§ Exercise goal:
What lines below mention the word "that"? Copy each one.

########################################

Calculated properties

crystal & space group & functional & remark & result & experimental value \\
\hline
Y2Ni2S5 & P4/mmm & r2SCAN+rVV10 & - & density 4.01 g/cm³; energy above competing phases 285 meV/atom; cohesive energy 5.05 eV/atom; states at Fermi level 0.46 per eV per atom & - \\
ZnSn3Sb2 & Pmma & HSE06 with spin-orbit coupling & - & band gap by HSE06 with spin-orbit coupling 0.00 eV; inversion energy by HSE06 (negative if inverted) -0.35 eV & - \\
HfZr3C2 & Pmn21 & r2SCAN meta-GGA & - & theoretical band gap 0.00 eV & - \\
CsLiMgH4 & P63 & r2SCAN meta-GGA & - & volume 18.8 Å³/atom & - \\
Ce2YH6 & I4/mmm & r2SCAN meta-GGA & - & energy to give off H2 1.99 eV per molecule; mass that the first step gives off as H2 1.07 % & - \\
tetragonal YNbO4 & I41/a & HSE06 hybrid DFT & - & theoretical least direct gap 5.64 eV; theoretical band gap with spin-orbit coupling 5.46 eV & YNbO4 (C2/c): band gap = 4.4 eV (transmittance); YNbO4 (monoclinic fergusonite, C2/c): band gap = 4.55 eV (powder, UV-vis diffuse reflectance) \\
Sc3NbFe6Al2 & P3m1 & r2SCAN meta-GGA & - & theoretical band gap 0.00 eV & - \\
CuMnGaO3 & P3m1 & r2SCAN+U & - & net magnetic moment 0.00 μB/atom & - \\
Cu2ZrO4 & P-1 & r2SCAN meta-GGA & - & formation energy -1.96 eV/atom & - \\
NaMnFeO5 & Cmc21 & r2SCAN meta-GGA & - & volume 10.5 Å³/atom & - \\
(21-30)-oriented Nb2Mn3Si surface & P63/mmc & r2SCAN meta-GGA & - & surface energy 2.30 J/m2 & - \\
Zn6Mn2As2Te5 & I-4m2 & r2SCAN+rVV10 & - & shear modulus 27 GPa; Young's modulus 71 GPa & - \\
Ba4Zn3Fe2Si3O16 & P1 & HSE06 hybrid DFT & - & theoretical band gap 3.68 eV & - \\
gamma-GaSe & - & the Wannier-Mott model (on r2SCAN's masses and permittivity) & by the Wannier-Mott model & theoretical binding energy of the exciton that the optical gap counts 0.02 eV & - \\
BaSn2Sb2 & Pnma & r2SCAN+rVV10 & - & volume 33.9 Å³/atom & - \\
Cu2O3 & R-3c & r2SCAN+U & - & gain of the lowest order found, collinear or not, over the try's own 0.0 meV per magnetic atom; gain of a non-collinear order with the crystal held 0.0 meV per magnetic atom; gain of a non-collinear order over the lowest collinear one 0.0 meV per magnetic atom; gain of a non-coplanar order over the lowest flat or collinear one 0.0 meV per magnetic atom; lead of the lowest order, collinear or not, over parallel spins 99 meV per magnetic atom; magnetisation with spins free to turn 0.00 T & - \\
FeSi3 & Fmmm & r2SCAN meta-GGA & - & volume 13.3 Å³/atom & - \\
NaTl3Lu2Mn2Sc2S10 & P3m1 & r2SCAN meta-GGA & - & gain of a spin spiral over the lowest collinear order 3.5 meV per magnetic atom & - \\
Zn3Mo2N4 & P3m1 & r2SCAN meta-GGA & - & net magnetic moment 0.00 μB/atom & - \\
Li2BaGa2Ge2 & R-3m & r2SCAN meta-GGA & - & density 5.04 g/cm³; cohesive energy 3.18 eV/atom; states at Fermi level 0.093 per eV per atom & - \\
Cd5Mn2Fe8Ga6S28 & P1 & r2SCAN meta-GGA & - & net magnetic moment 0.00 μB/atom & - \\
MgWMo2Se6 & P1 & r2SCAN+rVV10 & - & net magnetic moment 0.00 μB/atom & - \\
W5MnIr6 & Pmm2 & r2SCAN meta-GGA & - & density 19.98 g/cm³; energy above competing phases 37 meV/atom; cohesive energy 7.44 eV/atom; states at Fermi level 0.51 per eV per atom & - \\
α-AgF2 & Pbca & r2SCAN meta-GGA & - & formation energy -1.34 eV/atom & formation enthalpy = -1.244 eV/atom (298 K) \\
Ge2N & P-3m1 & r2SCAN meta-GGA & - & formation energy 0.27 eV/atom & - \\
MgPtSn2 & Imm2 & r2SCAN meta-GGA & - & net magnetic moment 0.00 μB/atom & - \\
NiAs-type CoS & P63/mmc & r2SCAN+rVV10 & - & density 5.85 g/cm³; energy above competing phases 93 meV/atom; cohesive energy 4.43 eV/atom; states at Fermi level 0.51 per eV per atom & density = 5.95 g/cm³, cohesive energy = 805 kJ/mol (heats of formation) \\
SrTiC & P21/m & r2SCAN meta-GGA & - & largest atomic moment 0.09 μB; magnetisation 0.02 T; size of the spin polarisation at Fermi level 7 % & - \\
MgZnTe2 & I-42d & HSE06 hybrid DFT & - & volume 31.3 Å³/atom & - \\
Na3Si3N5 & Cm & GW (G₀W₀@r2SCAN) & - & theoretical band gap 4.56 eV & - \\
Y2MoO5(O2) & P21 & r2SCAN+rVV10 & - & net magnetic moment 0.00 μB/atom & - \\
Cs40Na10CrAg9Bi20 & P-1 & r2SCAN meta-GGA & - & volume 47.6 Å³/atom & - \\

########################################

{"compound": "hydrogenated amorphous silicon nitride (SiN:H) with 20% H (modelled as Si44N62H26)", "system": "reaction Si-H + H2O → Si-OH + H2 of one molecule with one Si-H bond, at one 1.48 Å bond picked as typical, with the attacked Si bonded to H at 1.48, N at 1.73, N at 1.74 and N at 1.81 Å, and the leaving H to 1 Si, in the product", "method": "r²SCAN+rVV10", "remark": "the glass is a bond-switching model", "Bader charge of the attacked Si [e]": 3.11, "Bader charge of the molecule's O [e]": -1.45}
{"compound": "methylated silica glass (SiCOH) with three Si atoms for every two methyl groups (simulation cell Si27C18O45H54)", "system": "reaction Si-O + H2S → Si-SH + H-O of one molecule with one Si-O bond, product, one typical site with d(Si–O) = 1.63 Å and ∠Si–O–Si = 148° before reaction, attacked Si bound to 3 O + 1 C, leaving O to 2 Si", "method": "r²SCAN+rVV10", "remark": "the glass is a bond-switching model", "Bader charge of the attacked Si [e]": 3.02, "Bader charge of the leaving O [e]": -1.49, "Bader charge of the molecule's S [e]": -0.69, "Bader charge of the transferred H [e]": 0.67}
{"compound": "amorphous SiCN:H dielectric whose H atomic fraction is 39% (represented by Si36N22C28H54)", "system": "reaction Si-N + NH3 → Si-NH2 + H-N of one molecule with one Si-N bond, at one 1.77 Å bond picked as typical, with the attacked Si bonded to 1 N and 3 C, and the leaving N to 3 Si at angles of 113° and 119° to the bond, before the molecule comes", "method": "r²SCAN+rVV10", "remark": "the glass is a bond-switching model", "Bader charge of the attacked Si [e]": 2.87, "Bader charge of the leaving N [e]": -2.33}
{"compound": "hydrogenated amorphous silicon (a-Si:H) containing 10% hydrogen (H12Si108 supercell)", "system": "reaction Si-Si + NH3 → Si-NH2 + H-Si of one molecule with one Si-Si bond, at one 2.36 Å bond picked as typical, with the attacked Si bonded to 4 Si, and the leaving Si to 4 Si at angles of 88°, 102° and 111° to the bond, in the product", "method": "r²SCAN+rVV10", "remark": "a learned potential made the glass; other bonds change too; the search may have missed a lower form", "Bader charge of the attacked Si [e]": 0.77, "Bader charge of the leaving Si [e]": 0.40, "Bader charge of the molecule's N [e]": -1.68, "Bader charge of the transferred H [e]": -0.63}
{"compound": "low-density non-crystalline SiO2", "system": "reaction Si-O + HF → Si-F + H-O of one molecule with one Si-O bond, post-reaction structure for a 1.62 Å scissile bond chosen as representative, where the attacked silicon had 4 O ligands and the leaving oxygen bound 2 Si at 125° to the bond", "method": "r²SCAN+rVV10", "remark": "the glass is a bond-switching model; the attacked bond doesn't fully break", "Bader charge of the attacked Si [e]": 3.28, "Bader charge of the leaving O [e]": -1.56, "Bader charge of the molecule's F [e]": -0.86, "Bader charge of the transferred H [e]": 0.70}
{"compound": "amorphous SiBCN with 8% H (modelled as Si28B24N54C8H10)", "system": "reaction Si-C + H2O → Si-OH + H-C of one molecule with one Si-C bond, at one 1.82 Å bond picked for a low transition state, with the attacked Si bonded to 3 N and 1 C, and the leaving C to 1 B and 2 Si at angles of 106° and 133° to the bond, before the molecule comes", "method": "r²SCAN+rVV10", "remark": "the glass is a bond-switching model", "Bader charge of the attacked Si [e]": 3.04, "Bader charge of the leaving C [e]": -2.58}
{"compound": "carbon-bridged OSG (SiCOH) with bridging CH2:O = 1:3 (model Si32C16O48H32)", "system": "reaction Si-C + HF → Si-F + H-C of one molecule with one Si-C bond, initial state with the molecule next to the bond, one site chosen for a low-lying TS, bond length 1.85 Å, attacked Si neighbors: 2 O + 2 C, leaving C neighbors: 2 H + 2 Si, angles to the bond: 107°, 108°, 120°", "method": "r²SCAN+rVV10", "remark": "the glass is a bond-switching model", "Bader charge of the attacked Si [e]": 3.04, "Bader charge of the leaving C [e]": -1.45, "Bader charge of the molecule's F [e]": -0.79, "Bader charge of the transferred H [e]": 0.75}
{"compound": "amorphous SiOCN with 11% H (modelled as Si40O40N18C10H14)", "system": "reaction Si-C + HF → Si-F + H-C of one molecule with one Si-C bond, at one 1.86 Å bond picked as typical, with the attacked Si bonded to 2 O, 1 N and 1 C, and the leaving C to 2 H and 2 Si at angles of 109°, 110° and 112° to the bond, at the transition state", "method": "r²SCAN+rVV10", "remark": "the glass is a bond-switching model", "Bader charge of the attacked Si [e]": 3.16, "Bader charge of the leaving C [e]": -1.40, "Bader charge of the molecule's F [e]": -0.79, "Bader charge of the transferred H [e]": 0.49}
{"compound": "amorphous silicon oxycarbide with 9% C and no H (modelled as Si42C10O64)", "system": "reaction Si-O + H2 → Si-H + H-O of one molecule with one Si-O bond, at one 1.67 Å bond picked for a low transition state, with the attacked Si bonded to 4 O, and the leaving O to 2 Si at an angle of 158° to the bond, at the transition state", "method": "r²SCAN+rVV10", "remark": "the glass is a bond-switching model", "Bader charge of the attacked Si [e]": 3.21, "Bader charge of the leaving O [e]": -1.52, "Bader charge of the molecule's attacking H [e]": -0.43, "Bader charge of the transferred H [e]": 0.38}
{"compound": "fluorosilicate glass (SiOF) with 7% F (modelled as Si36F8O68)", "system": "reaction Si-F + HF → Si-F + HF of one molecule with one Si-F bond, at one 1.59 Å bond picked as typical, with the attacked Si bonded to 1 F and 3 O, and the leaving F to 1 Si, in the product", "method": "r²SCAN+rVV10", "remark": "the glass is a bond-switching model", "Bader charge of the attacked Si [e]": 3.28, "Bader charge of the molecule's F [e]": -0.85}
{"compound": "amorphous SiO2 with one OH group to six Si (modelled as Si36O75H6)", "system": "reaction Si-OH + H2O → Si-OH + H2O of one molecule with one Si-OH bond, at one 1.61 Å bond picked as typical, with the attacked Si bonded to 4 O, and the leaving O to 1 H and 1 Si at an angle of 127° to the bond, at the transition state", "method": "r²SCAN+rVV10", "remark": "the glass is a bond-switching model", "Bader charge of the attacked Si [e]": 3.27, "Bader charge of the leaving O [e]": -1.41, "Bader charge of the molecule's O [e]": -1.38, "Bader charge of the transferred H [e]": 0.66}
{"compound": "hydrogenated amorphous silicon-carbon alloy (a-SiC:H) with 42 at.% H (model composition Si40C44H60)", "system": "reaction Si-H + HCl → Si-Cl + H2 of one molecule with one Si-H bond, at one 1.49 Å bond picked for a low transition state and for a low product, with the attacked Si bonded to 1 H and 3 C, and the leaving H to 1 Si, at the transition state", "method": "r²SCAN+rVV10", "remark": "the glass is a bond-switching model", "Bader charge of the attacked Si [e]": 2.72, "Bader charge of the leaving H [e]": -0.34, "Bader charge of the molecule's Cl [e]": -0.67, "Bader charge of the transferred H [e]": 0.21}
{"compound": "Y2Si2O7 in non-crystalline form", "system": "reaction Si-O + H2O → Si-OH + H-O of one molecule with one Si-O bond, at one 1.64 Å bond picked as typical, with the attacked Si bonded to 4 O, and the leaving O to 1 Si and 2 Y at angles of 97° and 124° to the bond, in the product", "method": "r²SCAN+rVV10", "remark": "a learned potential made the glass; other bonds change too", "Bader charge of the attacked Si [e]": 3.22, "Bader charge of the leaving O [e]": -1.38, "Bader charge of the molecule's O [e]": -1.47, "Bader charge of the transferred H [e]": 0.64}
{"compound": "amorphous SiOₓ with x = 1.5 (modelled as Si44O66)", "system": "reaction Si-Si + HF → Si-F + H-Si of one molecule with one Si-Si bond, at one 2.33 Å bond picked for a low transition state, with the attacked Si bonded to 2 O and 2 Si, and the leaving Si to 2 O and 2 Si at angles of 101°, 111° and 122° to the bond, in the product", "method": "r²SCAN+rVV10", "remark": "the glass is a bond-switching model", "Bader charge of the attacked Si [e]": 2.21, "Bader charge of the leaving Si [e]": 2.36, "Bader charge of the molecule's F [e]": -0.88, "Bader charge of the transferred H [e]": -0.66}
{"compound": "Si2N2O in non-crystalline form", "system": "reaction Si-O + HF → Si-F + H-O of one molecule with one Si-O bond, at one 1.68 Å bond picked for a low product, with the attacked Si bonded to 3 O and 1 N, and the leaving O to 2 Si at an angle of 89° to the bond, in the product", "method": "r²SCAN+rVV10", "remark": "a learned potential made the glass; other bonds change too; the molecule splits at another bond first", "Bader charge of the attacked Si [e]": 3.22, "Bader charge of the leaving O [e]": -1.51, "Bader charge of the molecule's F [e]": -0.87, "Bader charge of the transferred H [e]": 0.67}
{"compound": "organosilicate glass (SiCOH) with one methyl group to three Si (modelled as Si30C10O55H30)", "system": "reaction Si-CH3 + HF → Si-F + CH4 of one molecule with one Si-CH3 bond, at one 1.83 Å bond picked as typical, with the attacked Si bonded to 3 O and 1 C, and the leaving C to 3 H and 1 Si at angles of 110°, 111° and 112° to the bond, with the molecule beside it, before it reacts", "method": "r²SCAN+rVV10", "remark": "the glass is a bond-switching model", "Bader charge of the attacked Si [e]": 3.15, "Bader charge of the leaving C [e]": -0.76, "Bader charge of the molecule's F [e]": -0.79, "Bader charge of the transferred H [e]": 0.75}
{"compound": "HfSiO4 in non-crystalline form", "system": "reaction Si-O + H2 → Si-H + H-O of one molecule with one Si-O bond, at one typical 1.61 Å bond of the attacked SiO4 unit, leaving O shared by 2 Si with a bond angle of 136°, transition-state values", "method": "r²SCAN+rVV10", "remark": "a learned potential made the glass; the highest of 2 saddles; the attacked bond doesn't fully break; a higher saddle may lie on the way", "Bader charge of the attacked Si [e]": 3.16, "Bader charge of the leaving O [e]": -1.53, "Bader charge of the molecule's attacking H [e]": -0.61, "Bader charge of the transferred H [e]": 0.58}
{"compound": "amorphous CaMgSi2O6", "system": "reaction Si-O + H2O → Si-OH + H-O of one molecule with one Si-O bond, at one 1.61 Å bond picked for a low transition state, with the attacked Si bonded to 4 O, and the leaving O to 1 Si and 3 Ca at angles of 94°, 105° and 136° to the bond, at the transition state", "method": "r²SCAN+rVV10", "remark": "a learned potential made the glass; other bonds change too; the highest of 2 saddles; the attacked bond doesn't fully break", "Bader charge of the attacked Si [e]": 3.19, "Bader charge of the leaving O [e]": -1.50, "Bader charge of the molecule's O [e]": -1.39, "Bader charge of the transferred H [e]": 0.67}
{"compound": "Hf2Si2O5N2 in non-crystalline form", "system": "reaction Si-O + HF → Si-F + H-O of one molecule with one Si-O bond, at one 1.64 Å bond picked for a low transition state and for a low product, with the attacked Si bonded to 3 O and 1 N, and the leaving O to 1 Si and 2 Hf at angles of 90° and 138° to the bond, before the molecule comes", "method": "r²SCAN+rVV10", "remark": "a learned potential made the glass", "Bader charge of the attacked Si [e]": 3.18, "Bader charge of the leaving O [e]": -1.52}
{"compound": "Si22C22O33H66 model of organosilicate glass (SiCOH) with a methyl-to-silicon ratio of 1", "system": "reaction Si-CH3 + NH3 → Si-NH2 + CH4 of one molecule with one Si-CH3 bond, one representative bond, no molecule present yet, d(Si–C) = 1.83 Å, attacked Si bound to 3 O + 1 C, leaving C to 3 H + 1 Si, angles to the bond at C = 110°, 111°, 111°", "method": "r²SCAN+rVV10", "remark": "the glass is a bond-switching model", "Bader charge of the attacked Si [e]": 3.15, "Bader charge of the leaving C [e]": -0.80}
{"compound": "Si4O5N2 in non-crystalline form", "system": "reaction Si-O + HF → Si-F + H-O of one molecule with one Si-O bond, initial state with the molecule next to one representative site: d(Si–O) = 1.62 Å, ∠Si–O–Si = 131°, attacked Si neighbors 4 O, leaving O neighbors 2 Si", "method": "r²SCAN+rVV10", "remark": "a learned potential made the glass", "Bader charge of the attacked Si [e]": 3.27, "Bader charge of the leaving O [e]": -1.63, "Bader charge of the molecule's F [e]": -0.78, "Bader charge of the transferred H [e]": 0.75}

########################################

§ Task response:
Ce2YH6 & I4/mmm & r2SCAN meta-GGA & - & energy to give off H2 1.99 eV per molecule; mass that the first step gives off as H2 1.07 % & - \\
gamma-GaSe & - & the Wannier-Mott model (on r2SCAN's masses and permittivity) & by the Wannier-Mott model & theoretical binding energy of the exciton that the optical gap counts 0.02 eV & - \\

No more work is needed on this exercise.